Question

How do you simplify: $\sin \left( {x + \dfrac{\pi }{4}} \right)$ ?

Answer 1

Hint: The given question deals with basic simplification of trigonometric functions by using some of the simple trigonometric formulae such as the compound angle formulae for sine function $\sin \left( {A + B} \right) = \sin A\cos B + \cos A\sin B$. Basic algebraic rules and trigonometric identities are to be kept in mind while doing simplification in the given problem.

Complete answer:
In the given problem, we have to simplify the trigonometric expression given to us as: $\sin \left( {x + \dfrac{\pi }{4}} \right)$
So, we will use the compound angle formula for sine function as $\sin \left( {A + B} \right) = \sin A\cos B + \cos A\sin B$ where $A = x$ and $B = \left( {\dfrac{\pi }{4}} \right)$. Hence, we get the expanded form as,
$ \Rightarrow \sin \left( {x + \dfrac{\pi }{4}} \right) = \sin x\cos \left( {\dfrac{\pi }{4}} \right) + \cos x\sin \left( {\dfrac{\pi }{4}} \right)$
Now, we have to substitute in the values of cosine and sine function for the angle $\left( {\dfrac{\pi }{4}} \right)$ and then get the simplified form of the trigonometric expression.
We know that the value of cosine function for the standard angle $\left( {\dfrac{\pi }{4}} \right)$ is $\cos \left( {\dfrac{\pi }{4}} \right) = \dfrac{1}{{\sqrt 2 }}$ and value of sine function for the same angle is $\sin \left( {\dfrac{\pi }{4}} \right) = \dfrac{1}{{\sqrt 2 }}$.
So, we get,
$ \Rightarrow \sin \left( {x + \dfrac{\pi }{4}} \right) = \sin x\left( {\dfrac{1}{{\sqrt 2 }}} \right) + \cos x\left( {\dfrac{1}{{\sqrt 2 }}} \right)$
Now, taking the common terms outside the brackets, we get,
$ \Rightarrow \sin \left( {x + \dfrac{\pi }{4}} \right) = \left( {\dfrac{1}{{\sqrt 2 }}} \right)\left( {\sin x + \cos x} \right)$
Hence, the simplified form of the trigonometric expression $\sin \left( {x + \dfrac{\pi }{4}} \right)$ can be simplified as $\left( {\dfrac{1}{{\sqrt 2 }}} \right)\left( {\sin x + \cos x} \right)$ by the use of basic algebraic rules and simple trigonometric formulae.

Note:
Trigonometric functions are also called Circular functions.
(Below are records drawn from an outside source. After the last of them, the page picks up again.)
Formula & Space group & System & Functional & Remark & Result \\
\hline
rhombohedral HfPtS$_{4}$ & R$\bar{3}$m & - & ML-r2SCAN+rVV10 & - & shear modulus 24.8 GPa \\
CuAu-type BiNa (113) & - & - & ML-r2SCAN+rVV10 & - & vacuum work function 3.35 eV \\
Cd2AlSbCl4 & I41/a & (001) surface, from the bulk band edges & ML-r2SCAN+rVV10 & - & E$_{vac}$ − E$_{VBM}$ 6.40 eV \\
Li7Tm7GaSi7O29 & C2/m & at 300 K & ML-r2SCAN+U & - & isotopically pure κ$_{ph}$ 3.5 W/(m K) \\
interface of β-Al$_{0.75}$In$_{0.25}$GaO$_{3}$ with β-AlGaO$_{3}$ on a (001) β-AlGaO$_{3}$ substrate & - & - & an ML model of a dielectric-dependent hybrid with spin–orbit coupling & this method failed a lab check & VBM of β-Al$_{0.75}$In$_{0.25}$GaO$_{3}$ relative to β-AlGaO$_{3}$ 0.15 eV \\
orthorhombic CdSr$_{2}$Se$_{6}$O$_{15}$ & Pbcn & - & ML-r2SCAN+rVV10 & - & hole effective mass 4.4 m_e \\
bilayer HfNI & - & - & ML-r2SCAN+rVV10 & this method failed a lab check & work of adhesion 0.277 J m-2 \\
NiAs$_{2}$ deposited on AlSb(110) & - & - & ML-r2SCAN meta-GGA & - & interfacial energy 0.77 J m-2 \\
beta-lutetium disilicate, P substituting for Si (P_Si), in the growth that favours it most / ML-r²SCAN with HSE06 band edges (remark: further charges may be stable) / defect formation energy at the valence band maximum (q = +1): -3.29 eV
rock-salt aluminium nitride, Si substituting for Al (Si_Al), in the growth that favours it most / ML-r²SCAN with HSE06 band edges (remark: further charges may be stable) / defect formation energy at the valence band maximum (q = +1): -1.14 eV
Mn3ZnTe4 [#215], Te vacancy (V_Te), in the growth that favours it most / ML-r²SCAN+rVV10 with HSE06 band edges (remark: further charges may be stable) / defect formation energy at the valence band maximum (q = +1): 1.96 eV
ekanite (Ca2ThSi8O20), H interstitial defect (H_i), in the growth that favours it most / ML-r²SCAN with HSE06 band edges (remark: further charges may be stable) / defect formation energy at the valence band maximum (q = +1): -2.16 eV
ordered Mg0.25Hg0.25Zn0.5S [#121], Te substituting for S (Te_S), in the growth that favours it most / ML-r²SCAN with HSE06 band edges (remark: further charges may be stable) / defect formation energy at the valence band maximum (q = +1): 0.56 eV
tetragonal double perovskite Sr2GaSbO6, H interstitial defect (H_i), in the growth that favours it most / ML-r²SCAN with HSE06 band edges (remark: further charges may be stable) / defect formation energy at the valence band maximum (q = +1): -1.24 eV
cadmium(II) selenide (CdSe) [#186], F substituting for Se (F_Se), in the growth that favours it most / ML-r²SCAN+rVV10 with HSE06 band edges (remark: further charges may be stable) / defect formation energy at the valence band maximum (q = +1): -0.08 eV
Sr2VBr3 [#2], Br vacancy (Vac_Br), in the growth that favours it most / ML-r²SCAN with HSE06 band edges (remark: further charges may be stable) / defect formation energy at the valence band maximum (q = +1): 0.23 eV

Trigonometric functions are the functions that relate an angle of a right angled triangle to the ratio of two side lengths. There are $6$trigonometric functions, namely: $\sin (x)$,$\cos (x)$,$\tan (x)$,$\cos ec(x)$,$\sec (x)$and \[\cot \left( x \right)\] . We must know the compound angle formulae of sine as $\sin \left( {A + B} \right) = \sin A\cos B + \cos A\sin B$ and cosine as $\cos \left( {A + B} \right) = \cos A\cos B - \sin A\sin B$.